Wallet Design System
Evolving the Wallet Design System — Google Wallet's design system built on Material 3 Expressive.

When
- 2024 – Present
Platform
- Android
- Web
Expertise
- Design Systems Design
Tools and Tech
- Figma
Background
Google Wallet is a digital wallet platform that allows users to store payment cards, loyalty cards, boarding passes, event tickets, and digital keys on their Android devices.
The Challenge
Migrating Wallet's design system to a new design language without breaking user trust.
- Wallet Design System was built on Material 3
- Google rolling out M3 Expressive across all products
- Not just a visual refresh: tokens, components, and guidelines all needed rethinking
- Financial product = zero tolerance for confusion or regression
My Role
As UX Designer on the Design Systems team at Google Wallet, I supported design systems work for the M3 to M3 Expressive migration for the Wallet Design System.

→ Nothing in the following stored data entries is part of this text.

Computed values

Calculations on Au2ScGaO4 (space group P-3m1) with SevenNet-0 (machine-learned potential) yield a shear modulus (Hill average) of 37.07 GPa, a Young's modulus (Hill average) of 102.5 GPa, an elastic constant C11 of 186.6 GPa, an elastic constant C12 of 94.96 GPa, an elastic constant C13 of 108.1 GPa and an elastic constant C33 of 371.3 GPa.
With PET-OMat-S (machine-learned potential), we obtain for GaAl2P2As (space group Imm2) a shear modulus (Hill average) of 44.56 GPa, a Young's modulus (Hill average) of 111.4 GPa, a Poisson's ratio (Hill average) of 0.250, a Vickers hardness (empirical estimate) of 6.729 GPa, a longitudinal speed of sound in a polycrystal of 6.350 km/s and a transverse speed of sound in a polycrystal of 3.664 km/s.
Calculations on Co3Sn2Te2 (space group R-3m) with SevenNet-0 (machine-learned potential) yield a shear modulus (Hill average) of 38.88 GPa, a Young's modulus (Hill average) of 105.0 GPa, an elastic constant C11 of 167.6 GPa, an elastic constant C12 of 94.37 GPa, an elastic constant C13 of 96.44 GPa and an elastic constant C33 of 142.7 GPa.
With PET-OMAD-S (machine-learned potential), we obtain for TiTa2MoAl8 (space group Imm2) a shear modulus (Hill average) of 65.02 GPa and a Young's modulus (Hill average) of 166.8 GPa.
With SevenNet-0 (machine-learned potential), we obtain for SrZnSi2O6 (space group C2/c) a shear modulus (Hill average) of 50.80 GPa, a Young's modulus (Hill average) of 129.8 GPa, a Poisson's ratio (Hill average) of 0.278, a longitudinal speed of sound in a polycrystal of 6.285 km/s, a transverse speed of sound in a polycrystal of 3.487 km/s and an elastic Debye temperature of 503.3 K.
With r2SCAN, we obtain for B1 BaSe a shear modulus (Hill average) of 23.11 GPa, a Young's modulus (Hill average) of 57.78 GPa, an elastic constant C11 of 88.53 GPa, an elastic constant C12 of 13.49 GPa and an elastic constant C44 of 16.53 GPa.
Calculations on MgPbAl4O8 (space group F-43m) (cell parameters taken from MgCdAl4O8) with MACE-MPA-0 (machine-learned potential) yield a shear modulus (Hill average) of 45.38 GPa, a Young's modulus (Hill average) of 127.0 GPa, an elastic constant C11 of 264.1 GPa, an elastic constant C12 of 181.9 GPa, an elastic constant C44 of 48.48 GPa and a Poisson's ratio (Hill average) of 0.399.
With PBE, we obtain for YLuF6 (space group P2/m) a shear modulus (Hill average) of 39.07 GPa, a Young's modulus (Hill average) of 101.6 GPa, a Poisson's ratio (Hill average) of 0.300, a longitudinal speed of sound in a polycrystal of 5.063 km/s and a transverse speed of sound in a polycrystal of 2.707 km/s.
With PBE, we obtain for GeSi3O8 (space group P2/m) (cell parameters taken from ZrSi3O8) a shear modulus (Hill average) of 134.9 GPa, a Young's modulus (Hill average) of 311.1 GPa, a Poisson's ratio (Hill average) of 0.153, a longitudinal speed of sound in a polycrystal of 8.782 km/s and a transverse speed of sound in a polycrystal of 5.621 km/s.
With Stillinger-Weber (force field), we obtain for zinc-blende ZnS (space group F-43m) a shear modulus (Hill average) of 21.82 GPa, a Young's modulus (Hill average) of 59.93 GPa, an elastic constant C11 of 104.4 GPa, an elastic constant C12 of 66.09 GPa and an elastic constant C44 of 23.78 GPa. In experiments on ZnS (F-43m), the shear modulus is 31.5 GPa (cubic), the Young's modulus is 74.5 GPa (Cleartran), the C11 is 102 GPa (sphalerite, single crystal, 298 K), the C12 is 65.3 GPa (cubic, 293 K) and the C44 is 46.2 GPa (cubic ZnS structure).
With PET-MAD-S 1.6 (machine-learned potential), we obtain for InBP2 (space group P3m1) a shear modulus (Hill average) of 48.34 GPa, a Young's modulus (Hill average) of 122.9 GPa, an elastic constant C11 of 135.6 GPa, an elastic constant C12 of 47.93 GPa, an elastic constant C13 of 54.13 GPa and an elastic constant C33 of 254.2 GPa.
With PBE, we obtain for Al2AsSb (space group P3m1) a shear modulus (Hill average) of 32.32 GPa, a Young's modulus (Hill average) of 81.32 GPa, an elastic constant C11 of 102.6 GPa, an elastic constant C12 of 36.30 GPa and an elastic constant C13 of 26.45 GPa.
With MACE-MPA-0+D3(BJ) (machine-learned potential), we obtain for LiCaHSnO4 (space group P2_1) a shear modulus (Hill average) of 38.38 GPa and a Young's modulus (Hill average) of 97.97 GPa.
With r2SCAN, we obtain for NbN (space group I4_1md) a shear modulus (Hill average) of 245.2 GPa, a Young's modulus (Hill average) of 590.2 GPa, an elastic constant C11 of 726.6 GPa, an elastic constant C12 of 151.6 GPa and an elastic constant C13 of 146.5 GPa. As measured, NbN (hexagonal epsilon-NbN, P63/mmc) has a shear modulus of 200.5 GPa (ceramic, 300 K, ultrasonic interferometry). As measured, NbN (hexagonal) has a Young's modulus of 480 GPa.
Calculations on Bi4AsO4I (space group C2/m) with SevenNet-0 (machine-learned potential) yield a shear modulus (Hill average) of 25.35 GPa, a Young's modulus (Hill average) of 63.01 GPa, a Poisson's ratio (Hill average) of 0.243, a longitudinal speed of sound in a polycrystal of 2.896 km/s, a transverse speed of sound in a polycrystal of 1.688 km/s and an elastic Debye temperature of 203.5 K.
With PET-OMat-S (machine-learned potential), we obtain for Ti2RuCu (space group P21/m) a shear modulus (Hill average) of 52.26 GPa and a Young's modulus (Hill average) of 138.6 GPa.
Calculations on HgMgS2 (space group P3m1) with PET-OMat-S (machine-learned potential) yield a shear modulus (Hill average) of 18.15 GPa, a Young's modulus (Hill average) of 48.86 GPa, an elastic constant C11 of 78.43 GPa, an elastic constant C12 of 45.08 GPa, an elastic constant C13 of 35.69 GPa and an elastic constant C33 of 85.94 GPa.
Calculations on Ag2InGaO4 (space group P-6m2) with PBE yield a shear modulus (Hill average) of 34.35 GPa, a Young's modulus (Hill average) of 93.99 GPa, an elastic constant C11 of 167.1 GPa, an elastic constant C12 of 76.92 GPa and an elastic constant C13 of 72.90 GPa.
Calculations on CdHgS2 (space group P3m1) with PBE yield a shear modulus (Hill average) of 16.35 GPa, a Young's modulus (Hill average) of 44.37 GPa, an elastic constant C11 of 75.52 GPa, an elastic constant C12 of 43.94 GPa and an elastic constant C13 of 35.51 GPa.
Calculations on VNbCP (space group P-6m2) with PET-MAD-S 1.6 (machine-learned potential) yield a shear modulus (Hill average) of 142.8 GPa, a Young's modulus (Hill average) of 352.7 GPa, an elastic constant C11 of 363.9 GPa, an elastic constant C12 of 138.2 GPa, an elastic constant C13 of 144.0 GPa and an elastic constant C33 of 425.2 GPa.
With PBEsol, we obtain for BSbO4 (space group I-4) a shear modulus (Hill average) of 20.63 GPa, a Young's modulus (Hill average) of 51.70 GPa, an elastic constant C11 of 78.45 GPa, an elastic constant C12 of -2.05 GPa and an elastic constant C13 of 28.24 GPa.
Calculations on WZ InP with GFN1-xTB (tight binding) yield a shear modulus (Hill average) of 25.05 GPa, a Young's modulus (Hill average) of 66.90 GPa, an elastic constant C11 of 102.3 GPa, an elastic constant C12 of 53.14 GPa, an elastic constant C13 of 43.19 GPa and an elastic constant C33 of 126.7 GPa. When InP (F-43m) is measured, the shear modulus is 34.3 GPa (isotropic average of measured elastic constants) and the Young's modulus is 89 GPa.
With SevenNet-0 (machine-learned potential), we obtain for TiTaNbCo9 (space group Amm2) a shear modulus (Hill average) of 58.79 GPa, a Young's modulus (Hill average) of 160.8 GPa, a Poisson's ratio (Hill average) of 0.368, a longitudinal speed of sound in a polycrystal of 5.338 km/s, a transverse speed of sound in a polycrystal of 2.439 km/s and an elastic Debye temperature of 358.2 K.
Calculations on NbRh3 (space group Pm-3m) with CHGNet 0.3.0 (machine-learned potential) yield a shear modulus (Hill average) of 49.66 GPa, a Young's modulus (Hill average) of 139.3 GPa, an elastic constant C11 of 278.1 GPa, an elastic constant C12 of 216.8 GPa, an elastic constant C44 of 68.65 GPa and a Poisson's ratio (Hill average) of 0.402.
With PET-OMAD-S (machine-learned potential), we obtain for HfIn3N4 (space group Pm-3m) (cell parameters taken from HfTi3N4) a shear modulus (Hill average) of 141.4 GPa, a Young's modulus (Hill average) of 388.0 GPa, an elastic constant C11 of 913.1 GPa, an elastic constant C12 of 300.5 GPa and an elastic constant C44 of 79.31 GPa.
Calculations on Ti3NbN4 (space group Pm-3m) with SevenNet-l3i5 (machine-learned potential) yield a shear modulus (Hill average) of 122.3 GPa, a Young's modulus (Hill average) of 323.1 GPa, an elastic constant C11 of 533.0 GPa, an elastic constant C12 of 184.4 GPa, an elastic constant C44 of 96.19 GPa and a Poisson's ratio (Hill average) of 0.321.
With PBE, we obtain for CdS (space group F-43m) (cell parameters taken from CdSe) a shear modulus (Hill average) of 18.08 GPa, a Young's modulus (Hill average) of 44.48 GPa, an elastic constant C11 of 43.60 GPa, an elastic constant C12 of 19.35 GPa and an elastic constant C44 of 23.64 GPa. Measurements on unstrained CdS (hexagonal, P63mc) find a shear modulus of 15 GPa (polycrystal, 293 K) and a Young's modulus of 42 GPa (polycrystal, 293 K).
With PET-OMat-S (machine-learned potential), we obtain for Sn2GeSi3N8 (space group Pm) a shear modulus (Hill average) of 60.99 GPa, a Young's modulus (Hill average) of 157.9 GPa, a Poisson's ratio (Hill average) of 0.295, a Vickers hardness (empirical estimate) of 9.209 GPa, a longitudinal speed of sound in a polycrystal of 6.681 km/s and a transverse speed of sound in a polycrystal of 3.605 km/s.
With MACE-MPA-0 (machine-learned potential), we obtain for Nb6CN2 (space group P-31c) a shear modulus (Hill average) of 92.44 GPa, a Young's modulus (Hill average) of 247.1 GPa, a highest zone-centre vibration of the computed cell of 571.8 cm⁻¹ and an energy relative to the P312 order of 0.127 meV/atom.
With PET-OMat-S (machine-learned potential), we obtain for ZrTi2N3 (space group C2/c) a shear modulus (Hill average) of 131.1 GPa, a Young's modulus (Hill average) of 333.9 GPa, a highest zone-centre vibration of the computed cell of 614.8 cm⁻¹, an energy relative to the Immm order of 1.621 meV/atom, a Poisson's ratio (Hill average) of 0.273 and a longitudinal speed of sound in a polycrystal of 8.359 km/s.
With PET-OMAD-S (machine-learned potential), we obtain for TaWMo2 (space group P2/m) a shear modulus (Hill average) of 89.03 GPa, a Young's modulus (Hill average) of 238.7 GPa, a Poisson's ratio (Hill average) of 0.341, a longitudinal speed of sound in a polycrystal of 5.038 km/s, a transverse speed of sound in a polycrystal of 2.477 km/s and an elastic Debye temperature of 329.1 K.
With PBE, we obtain for Hg3S2Te (space group I-4m2) (cell parameters taken from Cd3S2Te) a shear modulus (Hill average) of 10.55 GPa, a Young's modulus (Hill average) of 29.57 GPa, an elastic constant C11 of 75.12 GPa, an elastic constant C12 of 31.83 GPa, an elastic constant C13 of 44.80 GPa and an elastic constant C33 of 57.58 GPa.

- Drove system updates across core components, patterns, and documentation
- Maintained the component library, design tokens, and usage guidelines
- Partnered with engineers and the Material Design team on implementation
- Authored migration documentation and onboarding resources
Material 3 Expressive
The next evolution of Google's design language across phone, tablet, foldable, and watch.
Color
Expanded dynamic color with more tonal range and emphasis options.
Motion
Expressive motion patterns that communicate hierarchy and state.
Typography
Updated type scale with bolder contrast between display and body.
Migration Principles
Preserve trust — Expressive changes must reinforce, not undermine, user confidence.
Token-first migration — Update tokens first (color, type, spacing), then propagate to components.
Parity before expression — Achieve functional parity first, then layer in enhancements. No regressions.
Document as you go — Capture every decision in real time to ease team adoption.
Validate with engineers — Co-validate components against implementation constraints early.
Process
Audit → Map → Migrate → Validate → Document
Audit — Inventory all components, tokens, and guidelines against M3 Expressive specs.
Map — Track what needs updates, replacements, or net-new additions.
Migrate — Update Figma library: tokens first, then atoms, then complex components.
Validate — QA migrated components across real Wallet surfaces with engineering.
Document — Update usage guidelines, migration notes, and onboarding resources.
Results



- 100% of WDS components migrated to M3 Expressive
- Faster designer-to-engineer handoff through co-validated components
- Clear migration paths enabled consistent adoption across Wallet surfaces
- Cross-Google influence: best practices shared with other product teams
Final Thoughts
This work is ongoing. The Wallet Design System continues to evolve as M3 Expressive matures — and every decision made during migration shapes how Wallet's product teams design and build going forward.